Financial planning is vital at each stage of life to ensure that you are prepared in advance for what’s coming next and also in the likelihood that you have a work or family financial emergency that arises at any time. Which is why it is so worrying that a survey by the Financial Services Compensation Scheme (FSCS) has revealed that almost two thirds (64%) of UK adults with savings, investments or a mortgage have not taken regulated financial advice in the last five years.
The survey of 2,000 people between the ages of 18 and 75 found that cost was the main driver with more than half (55%) saying that financial advice is just for the wealthy. One in five of those who obtained free guidance, rather than regulated advice said they did this as they believed the service was too expensive. However, the findings also revealed that despite the growing gap in advice (which could leave vulnerable customers open to scams and making poor financial decisions), 62% of the UK adults who had actually paid for regulated financial advice said they were happy and would use the same service again.
When it comes to what advice people are taking from a financial services provider, more than a third (38%) were taking advice on their mortgage and nearly half (48%) believed mortgage advisers to be very or fairly trustworthy.
Financial planning is an ongoing process as you move through the 5 stages of the Financial Planning Life Cycle – Teenage Years (13–17), Young Adulthood (18–25), Starting a Family (26–45), Planning to Retire (46–64) and Successful Retirement (65+). As a teenager, you may be trying to save for your education or travelling the world, whereas a couple with a new family may have to cut back and be careful with their spending compared to a retired couple.

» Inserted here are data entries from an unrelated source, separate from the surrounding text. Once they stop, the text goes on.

Approximate values from a learned model (not simulated directly):

Calculations on Hf3Co2Rh (space group P4/mmm) with ML-r2SCAN yield a plasma frequency of 4.18 eV.
Calculations on Hf2TiC4N (space group R-3m) with ML-r2SCAN yield a formation energy of -0.81 eV/atom.
Calculations on the tetragonal zirconium germanate (001)/tetragonal AlInP2 (100) [zincblende (110)] heterointerface with ML-r2SCAN+rVV10 with HSE06 band edges yield a valence offset (film less substrate) of -3.36 eV.
Calculations on Ca6N2Se3 (space group R-3c) with ML-r2SCAN yield a mean electron effective mass of 0.44 m_e.
Calculations on amorphous Cu73P27 with ML-r2SCAN (remark: a learned potential made the glass) yield a formation energy of 0.03 eV/atom.
With ML-r2SCAN, we obtain for La3Ru2Cu (space group P4/mmm) a plasma frequency of 3.70 eV.
Calculations on the (012) surface of MgCrIn (space group Fdd2) with ML-r2SCAN yield a work function of 3.91 eV.
With ML-r2SCAN+rVV10, we obtain for the ScAgP2S6 homobilayer (remark: this method failed a lab check) a work of separation of 0.242 J/m².
Calculations on Cd0.8125Mg0.1875Se/InAs0.25P0.75 on GaSb(001) with ML-HSE06 + spin-orbit coupling (remark: this method failed a lab check) yield an electron barrier from the first layer into the second of -0.15 eV.
Calculations on a H_i center in iron trigallide (FeGa3) (space group P4_2/mnm) (in the growth limit that most favours this defect) with ML-r2SCAN with HSE06 band edges (remark: further charges may be stable) yield a formation energy with Fermi level in mid gap of 0.87 eV.
With ML-r2SCAN with HSE06 band edges, we obtain for a H_i center in calcium thiogallate (CaGa2S4) (space group Fddd) (in the growth limit that most favours this defect) (remark: further charges may be stable) a formation energy with Fermi level in mid gap of 1.83 eV.
Calculations on a Sb_N center in BaSi6N8 (space group Imm2) (in the growth limit that most favours this defect) with ML-r2SCAN with HSE06 band edges (remark: further charges may be stable) yield a formation energy with Fermi level in mid gap of 3.75 eV.
Calculations on the amorphous alumina/crystalline In3VC4 interface, interfacial oxygen 2 nm⁻² with ML-r2SCAN (remark: a learned potential made the glass) yield a unrelaxed work of separation of 2.04 J/m².
With ML-HSE06, we obtain for Be8GeSi2As2Se7 (space group Pm) an estimated band gap of 1.57 eV.
With ML-r2SCAN, we obtain for Ca2TaN3 (space group Cmc2_1) a hole mass of 2.49 m_e.
Calculations on the mercury telluride/gallium antimonide heterojunction, coherently strained to (001)-oriented CdTe with ML-HSE06 + spin-orbit coupling (remark: this method failed a lab check) yield a hole barrier from the first layer into the second of -0.32 eV.
With ML-r2SCAN, we obtain for a neutral V_N center in TlNi15Th16N32 (space group I4/m) (nitrogen-rich environment) a formation energy of 0.23 eV.
With ML-r2SCAN, we obtain for crystalline Zn3TiN4 on amorphous Al2O3 (remark: a learned potential made the glass) a unrelaxed work of separation of 2.04 J/m².
With ML-r2SCAN+rVV10 with HSE06 band edges, we obtain for P4/mmm BaNb7O9(001) on Fdd2 Ba3P4(010) (remark: this method failed a lab check) an electron barrier of 0.37 eV.
With ML-r2SCAN, we obtain for amorphous Co54Si21B20Ta5 (remark: a learned potential made the glass) a formation energy of -0.16 eV/atom.
Calculations on Sr3In2TeO9 (space group P-3m1) with ML-r2SCAN+U and HSE06 yield an electronic permittivity of 3.77.
With ML-r2SCAN+rVV10, we obtain for SiO2–La2O3–ZrO2 glass (47.6 mol% SiO2, 19 mol% La2O3, 33.3 mol% ZrO2) (remark: a learned potential made the glass) a Young's modulus of 87 GPa.
With ML-r2SCAN+rVV10, we obtain for amorphous Ge18Si18As6Bi58 (remark: a learned potential made the glass) a formation energy of 0.14 eV/atom.
Calculations on silicon (111) with a palladium overlayer with ML-r2SCAN with HSE06 band edges (remark: this method failed a lab check) yield an electron barrier of 0.58 eV.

When it comes to investing in your financial future, a recent study by Shepherd’s Friendly has also revealed that almost half of all UK adults (47%) have never invested money before and have no plans to do so. 2,000 people in the UK were asked about their investing habits in 2023, and it found that adults aged 16-24 were the most likely to try their hand at investing with 67% saying they have either invested their money before or are currently investing.

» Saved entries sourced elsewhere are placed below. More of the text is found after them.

Properties predicted by machine learning for possibly hypothetical materials (not first-principles results).

Compound	Space group	Method	Phonon-limited resistivity at 300 K [μΩ cm]
GaSnBiTe	C2/m	ML-r2SCAN meta-GGA	63
Y<sub>6</sub>Hf<sub>3</sub>Fe<sub>2</sub>Au<sub>2</sub>O<sub>3</sub>	Pmmn	ML-r2SCAN meta-GGA	95
FeZn	Pm-3m	ML-r2SCAN meta-GGA	10
NiAg<sub>7</sub>P<sub>2</sub>Ir<sub>4</sub>	I-43m	ML-r2SCAN meta-GGA	35
Pd27Ru24PtRh2	Immm	ML-DFT (PBEsol)	28
LaSm<sub>7</sub>Sn<sub>8</sub>Au<sub>8</sub>	Pnma	ML-r2SCAN meta-GGA	83
In<sub>2</sub>GaNiRu	Immm	ML-r2SCAN meta-GGA	18
Co2Ga5	P63/mmc	ML-PBEsol + spin-orbit coupling	44
Nb<sub>3</sub>Sb	P4<sub>2</sub>/n	ML-DFT (PBEsol)	160
Y<sub>15</sub>Zr<sub>6</sub>AgC<sub>7</sub>	Pma2	ML-r2SCAN meta-GGA	166
orthorhombic CeFe2BeB5	Imm2, no. 44	ML-r2SCAN meta-GGA	42
Mo<sub>8</sub>Cd<sub>3</sub>C<sub>7</sub>	P-6m2	ML-r2SCAN meta-GGA	33
Cu3Pt2	P4/mbm	ML-PBEsol + spin-orbit coupling	6
LaIn<sub>8</sub>	I4/mmm	ML-PBEsol + spin-orbit coupling	37
TaCu4P3	I4/mmm	ML-r2SCAN meta-GGA	33
Y<sub>3</sub>ZrAu<sub>4</sub>S<sub>2</sub>	P3m1	ML-r2SCAN meta-GGA	78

Those surveyed aged 55 and over were the least likely, with 39% saying they have not invested money before. When it came to women, the numbers were higher, with 54% saying they had never invested compared to 40% of men. When it comes to reasons why someone might not choose to invest, one in six said they were scared of investing and 9% said the long-term commitment of investing was a turn off.

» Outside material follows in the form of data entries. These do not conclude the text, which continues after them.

formula & space group & theory & remark & result \\
\hline
V$_{3}$Y$_{2}$S & P6$_{3}$/mmc & ML-r2SCAN meta-GGA & - & resistivity times mean free path along worst axis 53 ×10⁻¹⁶ Ω m² \\
Ba$_{3}$ZnAu$_{4}$ & Pmmn & ML-r2SCAN meta-GGA & - & density 8.83 g/cm³ \\
Ho6In3Ge5 & Cm & ML-r2SCAN meta-GGA & - & lowest plasma frequency 2.08 eV \\
tetragonal SrGaCuAs2 & I-4m2 & ML-r2SCAN meta-GGA & - & density 5.71 g/cm³ \\
Sc$_{4}$AgAu$_{5}$ & P-3m1 & ML-r2SCAN meta-GGA & - & mean sound speed 1.82 km/s \\
HfSiO$_{4}$(101) (I4$_{1}$/amd)/AlN(11-20) (P6$_{3}$mc) stack & - & ML-r2SCAN+rVV10 with HSE06 band edges & - & conduction offset (film less substrate) 0.08 eV \\
Ti3Sb on Ge(110) & - & ML-r2SCAN with HSE06 band edges & this method failed a lab check & hole barrier 0.12 eV \\
Sr$_{6}$Sc$_{7}$Mn$_{3}$Te$_{6}$S$_{15}$ & P-1 & ML-r2SCAN meta-GGA & - & widest phonon gap 7 cm-1 \\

If you are looking to start investing, its essential that you don’t just jump straight in and always seek professional financial advice, so, here are some top tips to help you: –
Consider a stocks and shares ISA: This allows you to invest in shares, funds, bonds, and other assets without paying capital gains tax.
Start small: You don’t need a lot of money in the first place in order to start investing, as you can invest as little or as much as you like.
Choose a strategy: Consider how much money you would like to set aside for investing, as well as what your long-term goals are. With any investments there is always a risk that you can get back less than what you put in. Therefore, remember this when choosing your strategy and what investments you choose to make.
Keep regular track of your investments: You could set up a Google alert for mentions of companies in which you’ve invested in. Keeping track of your investments value is essential so you can decide when is a good time to sell your stocks.
Financial planning is ideally best left to the professionals, as poor financial advice or DIY financial planning results in millions of pounds each year disappearing from people’s pockets. Also by going via a regulated financial provider, you know you have FSCS protection on financial products and services. Always be fully aware and confident about the decisions you make with your money and the risks that come with taking guidance from unauthorised sources.